One email submitted to the Village Board contained an original message from Glennon, who urged people to attend Thursday’s hearing or to at least write the village saying they support the legislation.

“It is important to demonstrate public sentiment in favor of the proposed Amendment to the Village Zoning Code, specifically to allow for the Grocery Market use and for the construction of an appropriately sized building in the handful of parcels that constitute the Village Highway Business District,” Glennon’s message reads.

Glennon said opponents are a “vocal minority.”

Abe Wallach, who has spoken at length at each hearing and says he will sue the village if the legislation passes, continued Thursday to object to what he says is a zoning amendment designed specifically to accommodate The Fresh Market. “Without it saying it, it’s being geared to one property, one property in particular,” he said of the legislation.

While other speakers said the village needs more shopping choices, Wallach disagreed, pointing out that there are supermarkets in Bridgehampton and Hampton Bays, not far from the village. “Maybe Southampton is the cultural center, the restaurant center … but it just isn’t the supermarket center for the region,” he said.
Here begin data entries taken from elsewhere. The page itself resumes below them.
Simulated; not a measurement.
{"formula": "BaZn6Ga12", "space_group": "R-3m", "property": "electric field gradients and quadrupole couplings", "method": {"name": "r²SCAN", "program": "dft", "known_error": "In our tests on 74 crystals, 83 quadrupole couplings of various elements lay typically 10% from the measured ones, and within 25% four times in five, though small ones can be far off."}, "notes": ["The gradients are for atoms at rest. Vzz is the tensor's principal value of largest size. A coupling is the size of eQVzz/h, for the isotope's tabulated quadrupole moment Q (Stone, IAEA, INDC(NDS)-0833, 2021). A site's number counts its element's sites in the structure's order."], "caution": "Some of these results are doubtful; see the notes after them.", "structure": {"cell": {"a": 12.101, "c": 8.538}, "sites": [["Ba", "3a", 0, 0, 0], ["Zn", "18h", 0.1677, 0.8323, 0.5528], ["Ga", "18g", 0.3961, 0, 0.5], ["Ga", "18h", 0.0768, 0.9232, 0.3537]], "relaxed_in": "r²SCAN", "starting_structure": "a calculated one from the Alexandria database"}, "values": {"sites": {"Ba": {"Vzz_1e21_V_per_m2": -6.72, "asymmetry": 0.0, "isotope": "137Ba", "quadrupole_coupling_size_MHz": 38.3, "highest_NQR_line_MHz": 19.2}, "Zn": {"Vzz_1e21_V_per_m2": -2.38, "asymmetry": 0.85, "isotope": "67Zn", "quadrupole_coupling_size_MHz": 7.02, "highest_NQR_line_MHz": 1.9}, "Ga1": {"Vzz_1e21_V_per_m2": 5.53, "asymmetry": 1.0, "isotope": "69Ga", "quadrupole_coupling_size_MHz": 22.9, "highest_NQR_line_MHz": 13.2}, "Ga2": {"Vzz_1e21_V_per_m2": -4.65, "asymmetry": 0.98, "isotope": "69Ga", "quadrupole_coupling_size_MHz": 19.2, "highest_NQR_line_MHz": 11.0}}}, "ground_state": {"method": "r²SCAN", "program": "dft", "energy_above_hull_meV_per_atom": 140, "magnetic_order": "none"}, "notes_on_the_results": {"notes": ["By Löwdin's projections, Ga1's p orbital along the axis of Vzz holds 0.71 electrons, and the two across it 0.84 each on average; Ga2's p orbital along the axis of Vzz holds 0.76 electrons, and the two across it 0.66 each on average. These counts move charge from anions to cations, so they compare only between sites with like neighbours, and to about 0.03 electron. In our tests an imbalance of under 0.2 electron followed the gradient poorly.", "At Ba and Zn, a coarser mesh of k-points may change the gradient by up to a quarter, or by 0.04 × 10²¹ V/m² where it is small.", "Where the asymmetry is near 1, Vzz's sign and axis say little."]}, "run_times": {"this_property": ["r²SCAN single point with electric field gradients, 2 runs (19 atoms): 29 s (224 k-points) and 42 s (9×9×9 k-mesh) on 16 vCPUs (Intel Xeon).", "r²SCAN single point (19 atoms, 224 k-points): 28 s on 16 vCPUs (Intel Xeon).", "Together these used 26 vCPU-minutes."]}}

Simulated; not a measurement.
{"formula": "Zn2VO(PO4)2", "space_group": "I4cm", "property": "core-level shift in X-ray photoemission", "of": {"line": "P 2p", "reference": "CoP, in space group 62"}, "method": {"name": "r²SCAN without a U or spin–orbit coupling, with a core electron taken out of one atom in a supercell of 56 atoms, and the valence electrons relaxed (ΔSCF). Our own script subtracts the reference crystal's result", "program": "VASP 6.6.1, with our DFT code and pydefect 0.10.1 for a charged supercell's images", "known_error": "Our only tests on magnets were ten lines of Fe, Co, Ni, NiO, Co₃Sn₂S₂, CuBi₂O₄ and VN (to which r²SCAN gives moments), of which divalent Cu's lay 1.5 eV below the measured one, and the others from 0.7 below to 0.4 above, while in ionic oxides without moments most lines were about 1 eV too high."}, "notes": ["The spins were started in the crystal's antiferromagnetic order, but without its U. The reference, CoP, is calculated with no moments allowed, so any shift includes what the moments themselves do.", "The hole leaves the supercell charged. The screening part includes a correction of +0.75 eV for its periodic images, with the electrons' permittivity of 2.9 to 3.1 that our DFT code gives in PBEsol+U.", "Where P is bonded to oxygen or fluorine, as here, its line is less sure than usual. In our tests on oxides, a second code's shifts differed from VASP's by 0.3 to 0.5 eV.", "Counted from the valence band's top, as the known error's measurements of such crystals are too, a shift tells as much of that top as of the atom's charge. Counted from the Fermi level, as most spectra are, the line would lie higher by up to that top's real distance from the conduction band. The top is r²SCAN's, whose error differs between kinds of state, so a small shift between two crystals with unlike tops may be the functional's.", "A positive shift is a higher binding energy than the reference's. The initial-state part is from the level's depth in the ground state, and the screening part is positive where the hole is screened less well than in the reference. Satellites, vibrations and surfaces are left out.", "The level's depth is from the crystal's own cell, and the screening part from two runs of the supercell with the same settings, with the hole and without. There the hole's atom is a species of its own, and the others may have softer PAW files.", "The reference was calculated at its measured structure.", "The remaining notes are on the crystal's structure and ground state.", "r²SCAN+U can choose the wrong magnetic order, or give one to a crystal that really has none.", "A U can give moments to a compound with one d electron that really has none, as it does the metal SrVO₃, and VO₂, whose ions really pair."], "values": {"binding_energy_from_the_valence_band_top_eV": 132.71, "binding_energy_shift_eV": 3.21, "initial_state_part_eV": 0.52, "screening_part_eV": 2.69, "counted_from": "the valence band's top", "reference_counted_from": "the Fermi level"}, "structure": {"cell": {"a": 8.91, "c": 9.07}, "sites": [["Zn", "8c", 0.1182, 0.6182, 0], ["V", "4a", 0, 0, 0.164], ["P", "8c", 0.1937, 0.6937, 0.6448], ["O", "4a", 0, 0, 0.3382], ["O", "8c", 0.105, 0.605, 0.5275], ["O", "8c", 0.1493, 0.6493, 0.797], ["O", "16d", 0.1354, 0.173, 0.6121]], "relaxed_in": "r²SCAN+U (U = 1 eV on V)", "starting_structure": "a measured one from the Crystallography Open Database"}, "ground_state": {"method": "r²SCAN+U", "program": "our DFT code", "energy_above_hull_meV_per_atom": 5, "magnetic_order": "antiferromagnetic"}, "run_times": {"this_property": ["Our DFT code, PBEsol+U DFPT permittivity and Born charges with their ground state (28 atoms, 4×4×4 k-mesh, further k-points of its own for the field's response, spin-polarised): 60 s on 16 vCPUs (AMD EPYC).", "pydefect, image-charge correction: 2 s on 4 vCPUs (AMD EPYC).", "Its runs, timed or not, include those on its reference."]}}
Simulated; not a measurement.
{"formula": "RbCeRuH6", "space_group": "F-43m", "property": "magnetic ground state among collinear orders", "method": {"name": "r²SCAN", "program": "dft", "known_error": "On compounds of Ce, Yb and the actinides in our tests, it told rightly whether a magnet has a net moment or is an antiferromagnet in 29 of 41, and gave moments to 30 of 43 that have no magnetic order."}, "notes": ["The moments are spins alone, and a site's is that within a sphere whose radius is about 0.4 of its atom's shortest bond.", "r²SCAN leaves the 4f electron of trivalent Ce at the Fermi level, which can make an insulator a metal. A partly filled 4f shell has several states in r²SCAN, and a calculation can end in one that is up to 0.1 eV per atom above the lowest.", "The moment on Ce is the spin alone, without the orbital moment, which opposes the spin and is usually larger."], "caution": "Some of these results are doubtful; see the notes after them.", "structure": {"cell": {"a": 7.646}, "sites": [["Rb", "4a", 0, 0, 0], ["Ce", "4b", 0.5, 0.5, 0.5], ["Ru", "4c", 0.25, 0.25, 0.25], ["H", "24g", 0.0252, 0.25, 0.25]], "relaxed_in": "r²SCAN", "starting_structure": "a calculated one, made by putting other elements into a structure from the Materials Project or the Crystallography Open Database and relaxing it with the learned potential PET-OMat"}, "values": {"magnetic_order": "ferromagnetic", "kind_of_order_is_decided_in_this_method": false, "net_moment_μB_per_formula_unit": 1.0, "magnetisation_T": 0.1, "site_moments_μB": {"Ce": 0.98}, "list_of_orders": [{"order": "parallel spins", "energy_meV_per_magnetic_atom": 0}, {"order": "spins opposed in half of the Ce–Ce pairs at 5.41 Å", "energy_meV_per_magnetic_atom": 0.3}, {"order": "spins opposed in 2/3 of the Ce–Ce pairs at 5.41 Å", "energy_meV_per_magnetic_atom": 0.4}, {"order": "no moments", "energy_meV_per_magnetic_atom": 689}]}, "ground_state": {"method": "r²SCAN", "program": "dft", "energy_above_hull_meV_per_atom": 24}, "notes_on_the_results": {"notes": ["By their coarse meshes of k-points, the list's energies can be several meV off.", "The lowest orders that were compared lie within 1 meV per magnetic atom of each other, so in this method the crystal would order only below about 10 K, if at all, unless other pairs of spins couple more strongly.", "The magnetic order is undecided, since the lowest states are too close to rank with confidence. One of them has opposed spins and no net moment, and the values are for another.", "This is the lowest state found from four collinear starts. The list's distances and energies, per Ce, are from rougher runs with fewer k-points, on the structure relaxed from parallel spins. With the full k-points, and relaxed only where that promised a gain, the best other state lies 0.3 meV per Ce higher. In the list, the state at +689 is a metal.", "Beside the open 4f shell of trivalent Ce, the gap in r²SCAN usually opens at the 4f levels, and one of this size was typically a third of HSE06's in our tests."]}}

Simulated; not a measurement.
{"formula": "ScPSe4", "space_group": "P-1", "property": "effective masses", "method": {"name": "r²SCAN+rVV10 without spin–orbit coupling or phonons, as the bare bands' conductivity masses, averaged over each edge's carriers at 300 K", "program": "The DFT code and BoltzTraP2 26.3.1", "known_error": "In our tests against HSE06 with spin–orbit coupling, r²SCAN's mean masses were 8% off for the electrons of 12 semiconductors and 13% off for the holes of nine, which were mostly too light."}, "notes": ["A carrier's mass is the harmonic mean over directions.", "The distance to the next band is the least at one k-point, among the states within 0.1 eV of the edge.", "Coordinates of k are in the reciprocal axes of the conventional cell.", "The remaining notes are on the crystal's structure and ground state.", "The gap in r²SCAN+rVV10 is typically 20 to 30% too narrow, by our tests."], "values": {"electron_mass_mₑ": 0.85, "electron_masses_by_direction_mₑ": {"at 18° from a": 0.56, "at 16° from the normal to the ac plane": 0.66, "at 14° from the normal to the ab plane": 4.1}, "electron_mass_within_layers_mₑ": 0.62, "electron_density_of_states_mass_mₑ": 1.5, "effective_density_of_conduction_states_at_300_K_per_cm3": 4.7e+19, "conduction_bottom_at": "near k = (0.06, 0.04, 0.24)", "distance_to_the_next_conduction_band_eV": 0.69, "hole_mass_mₑ": 1.4, "hole_masses_by_direction_mₑ": {"at 11° from the normal to the ac plane": 0.65, "at 19° from c": 2.0, "at 16° from a": 6.7}, "hole_mass_within_layers_mₑ": 1.2, "hole_density_of_states_mass_mₑ": 2.7, "effective_density_of_valence_states_at_300_K_per_cm3": 1.1e+20, "valence_top_at": "near k = (−0.39, 0.03, 0.08)", "distance_to_the_next_valence_band_eV": 0.11}, "structure": {"cell": {"a": 6.527, "b": 6.796, "c": 6.942, "alpha": 84.5, "beta": 88.75, "gamma": 80.76}, "sites": [["Sc", "2i", 0.2047, 0.1929, 0.0652], ["P", "2i", 0.3113, 0.7704, 0.8079], ["Se", "2i", 0.0732, 0.0416, 0.7411], ["Se", "2i", 0.1122, 0.54, 0.7774], ["Se", "2i", 0.4127, 0.2597, 0.3739], ["Se", "2i", 0.4082, 0.7809, 0.1107]], "relaxed_in": "r²SCAN+rVV10", "starting_structure": "a calculated one from the Alexandria database"}, "ground_state": {"method": "r²SCAN+rVV10", "program": "dft", "energy_above_hull_meV_per_atom": 0, "magnetic_order": "none"}, "run_times": {"this_property": ["r²SCAN+rVV10 single point with band energies, 5 runs (12 atoms, 36 k-points): from 13 s (bands at 92 k-points) to 23 s (bands at 275 k-points) on 16 vCPUs (AMD EPYC), summing to 97 s.", "r²SCAN+rVV10 single point with band energies (12 atoms, 36 k-points, bands at 2 k-points): 16 s on 4 vCPUs (AMD EPYC).", "BoltzTraP2, band interpolation and Boltzmann transport (12 atoms, 4 bands, 598 irreducible k-points): 8 s on 4 vCPUs (AMD EPYC).", "Together these used 27 vCPU-minutes."]}}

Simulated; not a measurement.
{"formula": "TiFeAl2", "space_group": "F-43m", "property": "magnetic moments under pressure", "method": {"name": "r²SCAN, from cells of slightly less and more volume with the shape and atoms relaxed, at 0 K", "program": "dft", "known_error": "In our tests of r²SCAN on three strongly magnetic metals, the net moment's fall with pressure was within 12% of the measured one in two of them, but three times too small in YFe₂, and in 29 crystals whose d ln m/d ln V was 1 or more, another meta-GGA found no magnetic order in half, and typically differed by a factor of two in the rest."}, "notes": ["The remaining notes are on the crystal's structure and ground state.", "r²SCAN puts the magnetic metals Cr, Fe and Co too low in energy beside many of their compounds, so one that has been made can seem unstable, most of all where that element is among its competing phases.", "r²SCAN can give a metal moments that are too large, or that the real one lacks, and can choose the wrong order."], "caution": "The crystal's structure or ground state is in some doubt; see the notes after the results.", "values": {"log_moment_slope_with_log_volume": 4.16, "hydrostatic_bulk_modulus_GPa": 110}, "structure": {"cell": {"a": 6.036}, "sites": [["Ti", "4a", 0, 0, 0], ["Fe", "4c", 0.25, 0.25, 0.25], ["Al", "4b", 0.5, 0.5, 0.5], ["Al", "4d", 0.75, 0.75, 0.75]], "relaxed_in": "r²SCAN", "starting_structure": "a calculated one from the Open Quantum Materials Database"}, "ground_state": {"method": "r²SCAN", "program": "dft", "energy_above_hull_meV_per_atom": 87, "magnetic_order": "antiferromagnetic"}, "notes_on_the_results": {"notes": ["With 2% less and more volume (steps of 0.02 in ln V), and the shape and atoms relaxed, in the same magnetic order, the pressure changes by +2.26 and −2.14 GPa, which is a bulk modulus of 110 GPa.", "The integral of the spin density's size, which is 0.54 μB per atom, changes by −8.89% when squeezed and by +7.74% when stretched, so d ln m/d ln V is 4.16.", "The remaining notes are on the crystal's structure and ground state.", "In its magnetic order, a distortion strains the crystal by up to 0.2%, which is averaged out in the structure that is given."]}, "run_times": {"this_property": ["r²SCAN relaxation in a fixed cell, 5 runs (8 atoms, 864 k-points, spin-polarised): from 12 s (1 step) to 27 s (3 steps) on 16 vCPUs (AMD EPYC), summing to 88 s."]}}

Heather McCallion, a village resident and Southampton School Board member, did it not see it that way. “People who are raising families and taking care of children in the village don’t have the time to go to Hampton Bays,” she said.

Also speaking at Thursday’s hearing, village resident said, “I don’t see a reason not to have another store here … I think it’s good for the residents of this community to have more choices.”

Repeated criticisms of the legislation and Glennon site are the traffic that could be generated at an already busy intersection, that a 20,000-square-foot store will be too small for a true supermarket and therefore will not be an alternative to Waldbaum’s, and that the law was put on the table only after The Fresh Market showed interest in coming to Southampton.

If the legislation passes, anyone wishing to develop a supermarket will need site plan approval — and all the studies that entails — as well as the green light from the Village Board, since a supermarket will be considered a “special exception” use.

“They have to come on bended knee and convince us that the specific building their proposing is not going to be a traffic disaster,” Village Trustee Bill Hattrick said.